PEOPLE have been urged to order their Christmas trees early this year, because there might not be any left closer to the holiday period.

The number of trees available on the home market is likely to be down on previous years due to a combination of factors including reduced production and an increase in exports to Britain.

Noel Moran, chairman of the 80-member Irish Christmas Tree Growers Association, said it is unlikely growers will have any trees left over.

"I would say a lot of outlets will be sold out well before Christmas this year," he said.

Irish grown Christmas trees, which are expected to sell at an average of €<35 each on the retail home market this year, are also exported to Britain, France and other countries including Norway.

However, plantings in Ireland began to level off from around 2001 as many growers felt the returns did not economically justify continuing in the business.

It is expected that 600,000 Irish trees with a retail value of some €<20 million will be available for home and export markets this Christmas.

Mr Moran, whose company, Emerald Christmas Trees, is based in Wexford, said a lot of Irish growers who traditionally would have dealt only with the home market have received inquiries from Britain.

Industry sources predict that exports of Irish Christmas trees to Britain will increase by 20% this year.

Britain normally imports around 1.2 million Nordmann fir trees from Denmark each Christmas, but that number is expected to drop to around 300,000 this year.

^^^^^^^^

Description of the task:
According to the article on Irish Christmas trees, by what percentage do industry sources predict that exports to Britain will increase this year?

^^^^^^^^

Calculated properties

formula & case & method & remark & result \\
\hline
B(ads) on the Pt (111) facet & boron in the energetically favored site, area density 2.1 nm⁻² & rev-vdW-DF2 & - & height of B above the clean surface's top atoms 1.10 Å; distance from B to the nearest Pt 1.98 Å; Bader charge of B 0.81 e \\
substitutional B at the Al site 2.1 Å below the Al/Ni-terminated NiAl(110) surface & - & rev-vdW-DF2 & - & height of B above the clean surface's top atoms -2.19 Å; displacement of B from the lattice site 0.06 Å; distance from B to the nearest Ni 2.13 Å; Bader charge of B -0.15 e; largest displacement of a host atom 0.33 Å \\
interstitial boron just below the silicon-terminated (111) surface of CoSi2 & B areal density 2.0 nm⁻², energetically preferred site in the top 2.58 Å of the solid & rev-vdW-DF2 & metastable, as a structure with a displaced host atom lies over 1 eV lower & height of B above the clean surface's top atoms -1.90 Å; distance from B to the nearest Si 1.90 Å; distance from B to the nearest Co 2.02 Å; Bader charge of B -0.84 e \\
B in place of one Si atom in the top plane of the Si-terminated hexagonal MoSi2(10-11) surface & optimized geometry has B off its nominal site & rev-vdW-DF2 & metastable, as a structure with a displaced host atom lies lower & height of B above the clean surface's top atoms -0.23 Å; displacement of B from the lattice site 1.21 Å; distance from B to the nearest Si 1.99 Å; distance from B to the nearest Mo 2.10 Å; Bader charge of B -0.99 e; largest displacement of a host atom 0.25 Å \\
substitutional B on one Si site 4.4 Å below the Si-terminated C54-TiSi2(111) surface & indexed with a < b < c & rev-vdW-DF2 & the clean surface is partly reconstructed & height of B above the clean surface's top atoms -4.67 Å; displacement of B from the lattice site 0.29 Å; distance from B to the nearest Si 2.25 Å; distance from B to the nearest Ti 2.42 Å; Bader charge of B -0.89 e; largest displacement of a host atom 0.43 Å \\
subsurface B_i beneath Al/Sc-terminated Al3Sc(111) & B areal density 1.1 nm⁻², energetically preferred site in the top 2.15 Å of the solid & rev-vdW-DF2 & a host atom moved far off its site & height of B above the clean surface's top atoms -0.74 Å; distance from B to the nearest Al 2.14 Å; Bader charge of B -2.51 e \\
single B_Si defect 1.9 Å beneath the Si-terminated TaSi2(10-12) surface & optimized geometry has B off its nominal site & rev-vdW-DF2 & - & height of B above the clean surface's top atoms -1.04 Å; displacement of B from the lattice site 0.87 Å; distance from B to the nearest Si 2.05 Å; distance from B to the nearest Ta 2.33 Å; Bader charge of B -1.21 e; largest displacement of a host atom 0.09 Å \\
single B dopant replacing a host atom 2.5 Å under the Mo(111) surface & - & rev-vdW-DF2 & - & height of B above the clean surface's top atoms -3.15 Å; displacement of B from the lattice site 0.70 Å; distance from B to the nearest Mo 2.09 Å; Bader charge of B -0.68 e; largest displacement of a host atom 1.06 Å \\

^^^^^^^^

Answer to this task:
20%